The Know-Center is Austria’s competence centre on knowledge based 
applications and systems. Her core competencies are the systematic 
introduction of knowledge management into organizations and the design of 
organizational memories on the basis of innovative information technologies.
Dr. Lindstaedt is a member of Prof. Gerhard Fischer’s “Center for LifeLong 
Learning and Design” and of the Institute of Cognitive Science, both at the 
University of Colorado at Boulder.

Ken Jackson
-----------
“Training Requirements Engineers”
There are two major problems with requirements:
1.      Most people (and particularly people from an engineering background) 
have a tendency to go into too much detail too soon.
2.      Many people (and particularly those from a software background) think 
that by producing one or more models they have magically generated 
requirements.
The first problem can be likened to attempting to climb a slippery slope. 
As you move up the slope so you can see a broader view and this is 
equivalent to increasing the level of abstraction. As you go down the slope 
your view becomes increasingly limited and this is equivalent to increasing 
the level of detail, until at the bottom of the slope you become lost in a 
jungle of weeds. Good requirements always avoid unnecessary details 
(keeping as far up the slippery slope as possible) and this provides much 
greater freedom for designers and implementers to use their creativity.
The second problem is subtler. There is no doubt that creating models is a 
good way of understanding a problem. The issue is whether the models 
produced have sufficient semantics to stand by themselves as a clear 
statement of what is required. All too often models (and modellers) tend to 
go into too much detail and find themselves slipping inexorably down the 
slippery slope. It is therefore important that appropriate models are 
created and then used as a basis for writing down the requirements.
The primary aim of educating people to write good requirements is to make 
them aware of these two problems. I will argue that in a good training 
course the best approach is to concentrate on understanding the difference 
between problem and solution.
I will describe how we achieve this in the Requirements Training courses 
organized by Telelogic. The method involves running through a series of 
exercises that bring home the differences. The notion of modelling as a 
means of creating a common understanding of a problem that enables the 
students to deduce the real requirements is explored.
Bio
Ken Jackson has over 35 years experience in the development of software 
based systems. The main contributors to this have been 15 years working in 
the Ministry of Defence and 12 years working in the software industry.

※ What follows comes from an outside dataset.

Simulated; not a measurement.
{"property": "segregation of a dopant, solute or vacancy to a planar fault", "host": "Hf", "host_structure": "hcp", "fault": "I2 stacking fault on (0 0 0 1)", "guest": "Mg on a site of Hf", "series": ["Guests on sites of Hf at the I2 stacking fault on (0 0 0 1) in hcp Hf"], "definition": "A segregation energy is that of the cell with the guest at a site, less that with it at the reference, 11.4 Å from the fault's middle. A negative one means that the fault binds the guest.", "method": "r²SCAN, with plane waves and PAW, in a fixed periodic cell of 120 sites, in which the faults lie 25 Å apart and the guest 11.1 Å from its images. The learned potential PET-MAD, which knows no charge, relaxed 12 starts, with the guest or its neighbours pushed off each site. r²SCAN relaxed every atom, from each ideal site, keeping each start's symmetry. The plane waves faded out smoothly about a cutoff of 330 eV, with Gaussian smearing of 0.2 eV, and energies are taken to zero width. It was relaxed on 3×3×1 k-points, and its energy is on 6×6×2. The DFT code's search for lower electronic states ran on each final structure, on the coarser mesh, and included magnetic ones. PBEsol and RPBE repeated the main sites as single points on r²SCAN's structures, at 300 and 300 eV. The structures were scaled by 0.989 for PBEsol and 1.012 for RPBE, which brings the pure host to that functional's own volume. There is no spin–orbit coupling, and no vibration or temperature. Neighbours are listed out to 3.81 Å, or to 1.22 times the nearest one's distance if that is more.", "known_errors": "No segregation energy has been checked directly. The changes that they imply in an intrinsic fault's energy missed their check against four measured alloys of Cu and Ag, with 5 to 10% of solute: all fell, as measured, but the median error was 75% (8 mJ/m²), and the three of Cu fell too far. Wider or longer cells, or denser k-meshes, moved the energies of ten substitutional solutes in nonmagnetic elemental metals by 0.005 eV (5%) on average, and at most by 0.02. Larger cells weren't tried in compounds. A search with three times the starts and no symmetry changed one of 13 cases drawn at random, none of them an interstitial, by over 0.01 eV. That was Ni in TiN, by 0.06, which can leave its site in several directions. A metal's expansion is an estimate, corrected by the finer mesh's stress and a guessed stiffness, and can differ by 0.05 Å from its relaxed structure's.", "segregation_energy_on_the_site_nearest_the_fault's_middle_eV": {"r2SCAN": -0.168, "PBEsol": -0.143, "RPBE": -0.152}, "agreement": "The methods agree on the sign. They span 0.025, or 16% of their mean size.", "sites": [{"height_ang": -1.28, "segregation_energy_eV": {"r2SCAN": -0.168, "PBEsol": -0.143, "RPBE": -0.152}, "r2SCAN": {"without_the_guest": {"stacking": "cubic", "neighbours_ang": "3 Hf at 3.144, 3 Hf at 3.160, 6 Hf at 3.199"}, "neighbours_ang": "6 Hf at 3.183, 6 Hf at 3.225", "move_off_the_site_ang": 0.02, "segregation_on_the_coarser_mesh_eV": -0.136}}, {"height_ang": -3.83, "segregation_energy_eV": {"r2SCAN": -0.134, "PBEsol": -0.109, "RPBE": -0.109}, "r2SCAN": {"without_the_guest": {"stacking": "hexagonal", "neighbours_ang": "3 Hf at 3.137, 3 Hf at 3.144, 6 Hf at 3.199"}, "neighbours_ang": "6 Hf at 3.151, 6 Hf at 3.207", "move_off_the_site_ang": 0.01, "segregation_on_the_coarser_mesh_eV": -0.114}}, {"height_ang": -8.88, "segregation_energy_eV": {"r2SCAN": 0.016}, "r2SCAN": {"without_the_guest": {"stacking": "hexagonal", "neighbours_ang": "3 Hf at 3.123, 3 Hf at 3.130, 6 Hf at 3.199"}, "neighbours_ang": "3 Hf at 3.132, 3 Hf at 3.137, 6 Hf at 3.194", "move_off_the_site_ang": 0.0, "segregation_on_the_coarser_mesh_eV": 0.013}}, {"height_ang": -11.41, "role": "the reference", "stands_at_eV": 0.0, "r2SCAN": {"without_the_guest": {"stacking": "hexagonal", "neighbours_ang": "3 Hf at 3.125, 3 Hf at 3.130, 6 Hf at 3.199"}, "neighbours_ang": "6 Hf at 3.135, 6 Hf at 3.192", "move_off_the_site_ang": 0.0}}], "change_in_the_fault's_energy_for_each_percent_of_those_sites_mJ_per_m2": {"about": "It's an estimate for dilute guests spread at random, with no segregation. One part sums the energies on the 4 atomic planes of Hf nearest the fault, and is uncertain by about 1.2, from the reference alone. The other is from the fault's own stress, as each per cent changes the lattice by −0.024%, taken as alike along all axes.", "r2SCAN": -11.2, "its_parts": {"from_the_sites": -10.9, "from_the_lattice": -0.2}}, "relaxation_volume_at_the_reference_from_the_cell's_pressure_r2SCAN_ang3": -1.6, "clean_fault_r2SCAN": {"energy_mJ_per_m2": 346, "expansion_along_the_normal_ang": 0.1, "volume_for_each_site_ang3": 22.45}, "perfect_crystal_r2SCAN": {"space_group": "P6_3/mmc (194)", "unstrained_cell_to_which_the_indices_refer": {"a_ang": 3.198, "b_ang": 3.198, "c_ang": 5.047, "alpha": 90.0, "beta": 90.0, "gamma": 120.0}, "bulk_modulus_at_fixed_shape_and_sites_GPa": 110}, "structures_r2SCAN": {"about": "The atoms are those nearest the guest, in Å from it, with z along the fault's normal.", "cell_ang": [[9.596, -5.54, 0.0], [0.0, 11.08, 0.0], [-1.599, -0.923, 25.337]], "at_a_height_of_-1.28_ang": ["Mg 0.000 0.000 0.000", "Hf -1.597 -0.922 -2.592", "Hf 1.598 -0.922 -2.593", "Hf 0.001 1.845 -2.593", "Hf 1.621 0.936 2.576", "Hf 0.001 -1.869 2.578", "Hf -1.618 0.935 2.578", "Hf 1.616 2.789 -0.025", "Hf 3.224 0.005 -0.025", "Hf -1.608 -2.795 -0.026", "Hf -3.225 0.005 -0.026", "Hf 1.608 -2.797 -0.026", "Hf -1.618 2.791 -0.026", "Hf -3.216 -1.857 2.561", "Hf 3.219 -1.857 2.560", "Hf 0.001 3.716 2.560", "Hf 0.001 -3.709 -2.587", "Hf -3.212 1.856 -2.587", "Hf 3.214 1.856 -2.588", "Hf -0.001 0.000 -5.053", "Hf 1.598 -0.922 5.074", "Hf 0.000 1.845 5.074", "Hf -1.599 -0.923 5.074", "Hf -1.597 -4.601 2.537", "Hf -4.783 0.918 2.537", "Hf 1.599 -4.602 2.537", "Hf -3.186 3.686 2.537", "Hf 3.193 -3.690 -2.563", "Hf -1.599 4.610 -2.563", "Hf 4.793 -0.919 -2.563"], "at_the_reference": ["Mg 0.000 0.000 0.000", "Hf -1.607 -0.928 -2.525", "Hf 1.608 -0.928 -2.525", "Hf 0.000 1.856 -2.525", "Hf -1.608 -0.928 2.526", "Hf 1.610 -0.928 2.526", "Hf 0.001 1.858 2.526", "Hf 1.615 2.752 -0.005", "Hf 3.191 0.023 -0.005", "Hf 1.574 -2.777 -0.005", "Hf -1.618 2.752 -0.005", "Hf -1.576 -2.777 -0.005", "Hf -3.192 0.024 -0.005", "Hf 0.001 -3.701 2.536", "Hf 0.001 -3.701 -2.537", "Hf -3.205 1.851 2.536", "Hf -3.205 1.851 -2.537", "Hf 3.207 1.851 2.536", "Hf 3.206 1.851 -2.537", "Hf -0.001 0.000 4.987", "Hf -0.001 0.000 -4.996", "Hf -4.788 -0.912 2.525", "Hf -3.184 -3.691 2.525", "Hf 3.184 -3.691 -2.526", "Hf 4.789 -0.911 -2.525", "Hf -1.604 4.603 -2.526", "Hf 1.605 4.603 -2.525", "Hf 3.185 -3.691 2.526", "Hf -1.604 4.604 2.526", "Hf -0.001 5.524 -0.005"]}, "run_times": ["r²SCAN relaxation of the perfect crystal, in the DFT code (2 atoms): 20 s on 8 vCPUs (AMD EPYC).", "r²SCAN relaxation of a fault, with single points of it and of the perfect crystal, in the DFT code (10 atoms): 717 s on 16 vCPUs (Intel Xeon).", "a search of a guest's sites and forms on the learned potential PET-MAD (120 atoms): 26 s on 16 vCPUs (AMD EPYC).", "r²SCAN runs of the wide cell without a guest, in the DFT code, 2 runs (120 atoms): 331 to 1,050 s each on 16 vCPUs (AMD EPYC 9755, Intel Xeon).", "r²SCAN relaxation and single point of a guest at one site, in the DFT code, 4 runs (120 atoms): 1,973 to 3,139 s each on 16 vCPUs (AMD EPYC, Intel Xeon, Intel Xeon 6975P-C).", "PBEsol search for the perfect crystal's volume, in the DFT code (2 atoms): 12 s on 8 vCPUs (Intel Xeon).", "PBEsol single points on r²SCAN's structures, in the DFT code, 3 runs (120 atoms): 1,155 to 1,275 s each on 16 vCPUs (AMD EPYC 9755, Intel Xeon).", "RPBE search for the perfect crystal's volume, in the DFT code (2 atoms): 15 s on 8 vCPUs (Intel Xeon).", "RPBE single points on r²SCAN's structures, in the DFT code, 3 runs (120 atoms): 1,230 to 1,391 s each on 16 vCPUs (AMD EPYC 9755, Intel Xeon)."]}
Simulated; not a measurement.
{"formula": "CsBi2Br7", "space_group": "P-1", "property": "Seebeck coefficient against doping and temperature", "of": {"carriers": "electrons"}, "method": {"name": "Boltzmann equation at a constant relaxation time, on r²SCAN's bands with spin–orbit coupling and without rVV10", "program": "The DFT code and BoltzTraP2 26.3.1", "known_error": "In our only tests with gaps over 1 eV in r²SCAN, on three oxides and TiCoSb, whose gaps reach 2.2 eV, it fell short of all 14 measured coefficients, typically by a third."}, "notes": ["BoltzTraP2 interpolated the bands from 166 k-points that symmetry leaves distinct, and misses further points near the edges by about 1 meV.", "Each mass is that of one parabolic band with as many electrons and the same conductivity or Seebeck coefficient.", "The values without an axis are for grains of all orientations side by side. In so low a symmetry the axes are the conductivity's principal ones, which are found anew at each doping and temperature.", "While one sign of carrier conducts, the coefficient depends on how the relaxation time changes with energy, and not on its length. The second set of values has scattering in proportion to the density of states, which in doped crystals missed measurements by more, nearly always falling short, and sometimes had the wrong sign.", "The highest power factor is sought among the dopings of 10¹⁷ to 10²¹ per cm³ that give the coefficient the carriers' own sign, and leave the Fermi level within 0.5 eV of the gap.", "Doping only moves the Fermi level in the static crystal's bands, which is crude at 10²¹ per cm³. Phonon drag and polarons are left out, and whether the crystal can be so doped or so heated isn't calculated.", "The remaining notes are on the crystal's structure and ground state.", "Without spin–orbit coupling, the gap in r²SCAN+rVV10 of a compound of Pb, Bi or Po can be far wider than the real one, as it is in PbTe and Bi₂Te₃.", "With spin–orbit coupling a gap in r²SCAN+rVV10 is usually too narrow, so it needn't be nearer the real one than the gap without."], "values": {"net_doping_per_cm3": [1e+18, 1e+19, 1e+20, 1e+21], "seebeck_coefficient_microvolt_per_K": {"300 K": [-690, -492, -292, -77], "600 K": [-710, -511, -311, -94], "900 K": [-720, -522, -322, -109]}, "seebeck_coefficient_with_scattering_by_density_of_states_microvolt_per_K": {"300 K": [-708, -510, -312, -108], "600 K": [-734, -535, -335, -120], "900 K": [-741, -543, -343, -130]}, "seebeck_coefficient_by_axis_microvolt_per_K": {"best conducting": {"300 K": [-698, -499, -301, -93], "600 K": [-718, -519, -319, -101], "900 K": [-725, -526, -326, -112]}, "second": {"300 K": [-684, -485, -284, -54], "600 K": [-697, -498, -298, -79], "900 K": [-711, -512, -312, -99]}, "third": {"300 K": [-678, -479, -279, -60], "600 K": [-707, -509, -309, -102], "900 K": [-730, -531, -332, -128]}}, "conductivity_over_relaxation_time_1e18_per_ohm_m_s": {"300 K": [0.0068, 0.068, 0.67, 5.7], "600 K": [0.0052, 0.052, 0.51, 4.2], "900 K": [0.0042, 0.041, 0.41, 3.4]}, "conductivity_over_relaxation_time_by_axis_1e18_per_ohm_m_s": {"best conducting": {"300 K": [0.011, 0.11, 1.1, 9.8], "600 K": [0.0088, 0.088, 0.87, 7.7], "900 K": [0.0072, 0.072, 0.71, 6.1]}, "second": {"300 K": [0.0079, 0.079, 0.78, 5.9], "600 K": [0.0055, 0.055, 0.54, 4.0], "900 K": [0.0041, 0.041, 0.4, 3.1]}, "third": {"300 K": [0.0019, 0.019, 0.18, 1.4], "600 K": [0.0013, 0.013, 0.13, 1.0], "900 K": [0.0011, 0.011, 0.11, 0.89]}}, "fermi_level_above_the_conduction_band_bottom_eV": {"300 K": [-0.16, -0.1, -0.04, 0.05], "600 K": [-0.35, -0.24, -0.12, 0.03], "900 K": [-0.56, -0.38, -0.2, 0.01]}, "conductivity_mass_in_electron_masses": {"300 K": [4.1, 4.1, 4.2, 5.0], "600 K": [5.4, 5.4, 5.5, 6.7], "900 K": [6.8, 6.8, 6.9, 8.4]}, "seebeck_mass_in_electron_masses": {"300 K": [4.6, 4.6, 4.4, 2.7], "600 K": [2.7, 2.7, 2.6, 1.7], "900 K": [1.9, 1.9, 1.9, 1.3]}, "highest_power_factor_over_relaxation_time_1e10_W_per_m_K2_s": {"300 K": 7.4, "600 K": 6.7, "900 K": 6.0}, "doping_at_that_power_factor_per_cm3": {"300 K": 3e+20, "600 K": 4e+20, "900 K": 4e+20}, "seebeck_coefficient_at_that_power_factor_microvolt_per_K": {"300 K": -193, "600 K": -197, "900 K": -202}, "gap_of_these_bands_eV": 2.39}, "structure": {"cell": {"a": 7.518, "b": 9.559, "c": 10.575, "alpha": 76.04, "beta": 83.9, "gamma": 76.41}, "sites": [["Cs", "2i", 0.1105, 0.1377, 0.1863], ["Bi", "2i", 0.1928, 0.2946, 0.5593], ["Bi", "2i", 0.3723, 0.6404, 0.1254], ["Br", "2i", -0.0054, 0.7655, 0.1735], ["Br", "2i", 0.1309, 0.6245, 0.5717], ["Br", "2i", 0.2299, 0.0118, 0.5526], ["Br", "2i", 0.2514, 0.4861, 0.9504], ["Br", "2i", 0.3666, 0.8794, 0.9295], ["Br", "2i", 0.3981, 0.3423, 0.3247], ["Br", "2i", 0.461, 0.7919, 0.2992]], "relaxed_in": "r²SCAN+rVV10", "starting_structure": "a calculated one from the Materials Project"}, "ground_state": {"method": "r²SCAN+rVV10", "program": "dft", "energy_above_hull_meV_per_atom": 0, "magnetic_order": "none"}, "notes_on_the_results": {"notes": ["The bands have a gap of 2.39 eV, against a gap of 3.21 eV without spin–orbit coupling.", "Within 0.3 eV of their bottom, the conduction bands have minima at a point near k = (0.23, 0.31, −0.22) (2 valleys), at the zone-boundary point k = (0, 0.5, 0) (one valley, 0.15 eV higher) and at the zone-boundary point k = (0.5, 0.5, 0.5) (one valley, 0.26 eV higher). Here k is in the reciprocal axes of the conventional cell. Valleys with a barrier of under 15 meV between them count as one."]}, "run_times": {"this_property": ["r²SCAN single point (20 atoms, 12 k-points): 11 s on 4 vCPUs (AMD EPYC).", "r²SCAN single point (20 atoms, 60 k-points): 16 s on 16 vCPUs (AMD EPYC).", "r²SCAN single point with band energies, 2 runs (20 atoms, 12 k-points): 14 s (bands at 36 k-points) and 19 s (bands at 65 k-points) on 16 vCPUs (AMD EPYC).", "r²SCAN+SOC single point with band energies, 2 runs (20 atoms, 12 k-points): 59 s (bands at 31 k-points) and 4.1 min (bands at 171 k-points) on 16 vCPUs (Intel Xeon).", "BoltzTraP2, band interpolation and Boltzmann transport (20 atoms, 23 bands, 166 irreducible k-points): 5 s on 4 vCPUs (AMD EPYC).", "BoltzTraP2, band interpolation and search for valleys (20 atoms, 23 bands, 166 irreducible k-points): 3 s on 4 vCPUs (AMD EPYC).", "Together these used 96 vCPU-minutes."]}}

For the last 8 years he has been employed by Telelogic where his main task 
has been to help organisations to use the DOORS product effectively. This 
involves assessing and improving the organisation’s requirements processes 
and then mapping these via a data model to DOORS. He has taken a leading 
role in the development and delivery of training courses to teach 
requirements management. He is a co-author of two books that address the 
topic of requirements management in a systems engineering context.
His hobbies include playing the organ, listening to music and watching cricket.